We propose a definition of time and of the vacuum such that they are intrinsic to a given globally hyperbolic 1 + (n − 1)-dimensional space–time geometry and independent of the choice of coordinates. To arrive at this definition we use the new physical principle that a 1 + 1-dimensional Poincaré algebra, including Killing conditions on the generators, should be valid on the hypersurface of instantaneity. Given a timelike vector at a point (an observer's velocity) we define "an instant of time" to be the spacelike surface of geodesics which pass through that point and are orthogonal to that timelike vector. Gaussian coordinates erected on this surface yield 1 + 1-dimensional subspaces with Poincaré symmetry valid on that surface. The generator associated with time translation now uniquely picks out the direction of time on that surface.

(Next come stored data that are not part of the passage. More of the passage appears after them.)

CdO6Zn5 in Cm, monoclinic, -4.5% biaxial strain in the (010) plane
functional: DFT-PBE
remark: doubtful
elastic strain energy: 25.18 meV atom⁻¹

Al2CoNi2Ti in P3m1, trigonal, +1% biaxial strain in the (0001) plane
functional: MACE-MPA-0 (machine-learned potential)
elastic strain energy: 2.547 meV atom⁻¹
mean in-plane stress (negative in compression): 3.237 GPa

CoMnO6Sn2 in R3, rhombohedral, +3% biaxial strain in the (0001) plane, other dimensions held
functional: rigid-ion Morse (force field)
remark: not the ground state
elastic strain energy: 23.68 meV atom⁻¹
mean in-plane stress (negative in compression): 10.25 GPa

ordered MoS1.75Se0.25 in Cm, monoclinic, -0.8% biaxial strain in the (100) plane
functional: r²SCAN+D3(BJ)
elastic strain energy: 2.272 meV atom⁻¹
mean in-plane stress (negative in compression): -2.323 GPa

CdGeP2 chalcopyrite, +1.5% uniaxial strain along [100]
functional: PET-MAD-S 1.6+D3(BJ) (machine-learned potential)
elastic strain energy: 0.977 meV atom⁻¹
uniaxial stress (tension positive): 0.985 GPa

SZn in P3m1, trigonal, -1% biaxial strain in the (0001) plane
functional: DFT-PBEsol
elastic strain energy: 2.153 meV atom⁻¹
mean in-plane stress (negative in compression): -1.650 GPa

wurtzite AlSb, -1.5% biaxial strain in the (10-10) plane
functional: PET-MAD-S 1.6+D3(BJ) (machine-learned potential)
elastic strain energy: 4.247 meV atom⁻¹
mean in-plane stress (negative in compression): -1.612 GPa

HgMgTe3Zn in P3m1, trigonal, -4.5% biaxial strain in the (0001) plane, other dimensions held
functional: MACE-MPA-0 (machine-learned potential)
elastic strain energy: 43.54 meV atom⁻¹
mean in-plane stress (negative in compression): -5.091 GPa

BiGe2S5Sb in Cm, monoclinic, -1% uniaxial strain along [001]
functional: DFT (r2SCAN)
elastic strain energy: 0.503 meV atom⁻¹
uniaxial stress (tension positive): -0.574 GPa

ordered Zn0.25Cd0.75S in Cm, monoclinic, +3% uniaxial strain along [001], other dimensions held
functional: PET-OMat-S (machine-learned potential)
elastic strain energy: 5.595 meV atom⁻¹
uniaxial stress (tension positive): 2.401 GPa

ordered GaTe0.5Se0.5 in P-3m1, trigonal, +1.5% uniaxial strain along [1-100], other dimensions held
functional: MACE-MPA-0+D3(BJ) (machine-learned potential)
elastic strain energy: 1.333 meV atom⁻¹
uniaxial stress (tension positive): 1.037 GPa

wurtzite CdS, +1% biaxial strain in the (10-10) plane
functional: vdW-DF-cx
elastic strain energy: 1.117 meV atom⁻¹
mean in-plane stress (negative in compression): 0.728 GPa

ordered PbS0.6Te0.4 in I4/mmm, tetragonal, +1.5% biaxial strain in the (110) plane
functional: PET-MAD-S 1.6 (machine-learned potential)
elastic strain energy: 4.883 meV atom⁻¹
mean in-plane stress (negative in compression): 1.660 GPa

ordered Sn0.5Ge0.5O2 in Pmn2_1, orthorhombic, -2% biaxial strain in the (010) plane
functional: SevenNet-0+D3(BJ) (machine-learned potential)
elastic strain energy: 7.339 meV atom⁻¹
mean in-plane stress (negative in compression): -5.324 GPa

BaO3Ti in Amm2, orthorhombic, +1% biaxial strain in the (001) plane
functional: rigid-ion Morse (force field)
remark: doubtful
elastic strain energy: 2.717 meV atom⁻¹
mean in-plane stress (negative in compression): 3.343 GPa

MoSe4Sn, freestanding sheet, +2.4% uniaxial strain in its plane, at right angles to a shortest lattice vector, other dimensions held
functional: PET-OMat-S (machine-learned potential)
elastic strain energy: 3.842 meV atom⁻¹
uniaxial stress (tension positive): 1.294 N/m

In6Se7 in P2_1/m, monoclinic, -2% uniaxial strain along [100]
functional: PET-OMAD-S (machine-learned potential)
elastic strain energy: 1.422 meV atom⁻¹
uniaxial stress (tension positive): -0.931 GPa

HgS in P6_3mc, hexagonal, +2.25% shear strain between [11-20] and [1-100]
functional: Stillinger-Weber (force field)
elastic strain energy: 0.966 meV atom⁻¹
shear stress component: 0.545 GPa

wurtzite AsB, -2.4% biaxial strain in the (0001) plane
functional: DFT-PBEsol
elastic strain energy: 20.19 meV atom⁻¹
mean in-plane stress (negative in compression): -10.31 GPa

O2Ti in Fd-3m, cubic, +2.4% biaxial strain in the (001) plane, other dimensions held
functional: PBE+U
elastic strain energy: 15.39 meV atom⁻¹
mean in-plane stress (negative in compression): 3.822 GPa

Ba3O9SnTi2 in Amm2, orthorhombic, +0.8% uniaxial strain along [001]
functional: SevenNet-l3i5 (machine-learned potential)
elastic strain energy: 0.485 meV atom⁻¹
uniaxial stress (tension positive): 1.420 GPa

Ga2InO6Sc in R3, rhombohedral, -0.75% biaxial strain in the (0001) plane
functional: MACE-MPA-0 (machine-learned potential)
elastic strain energy: 1.409 meV atom⁻¹
mean in-plane stress (negative in compression): -2.695 GPa

WSnS4 in Imma, -0.5% uniaxial strain along [010]
functional: PET-OMat-S (machine-learned potential)
elastic strain energy: 0.074 meV atom⁻¹
uniaxial stress (tension positive): -0.194 GPa

CoNiSb6 in C2/m, monoclinic, +2% biaxial strain in the (001) plane
functional: PET-OMat-S (machine-learned potential)
elastic strain energy: 8.583 meV atom⁻¹
mean in-plane stress (negative in compression): 2.766 GPa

This fact permits unambiguous quantization on the surface of a field evolving in this background metric. For flat space–time the corresponding vacuum is always the Minkowski vacuum. We also consider in detail the case of static and Robertson–Walker metrics in 1 + 1 dimensions and find our vacuum to be different from those given before. The vacuum for the de Sitter metric in 1 + 1 dimensions is compared with the results in the literature and found to be different. Our definition of particles, and hence particle production, is consequently different also.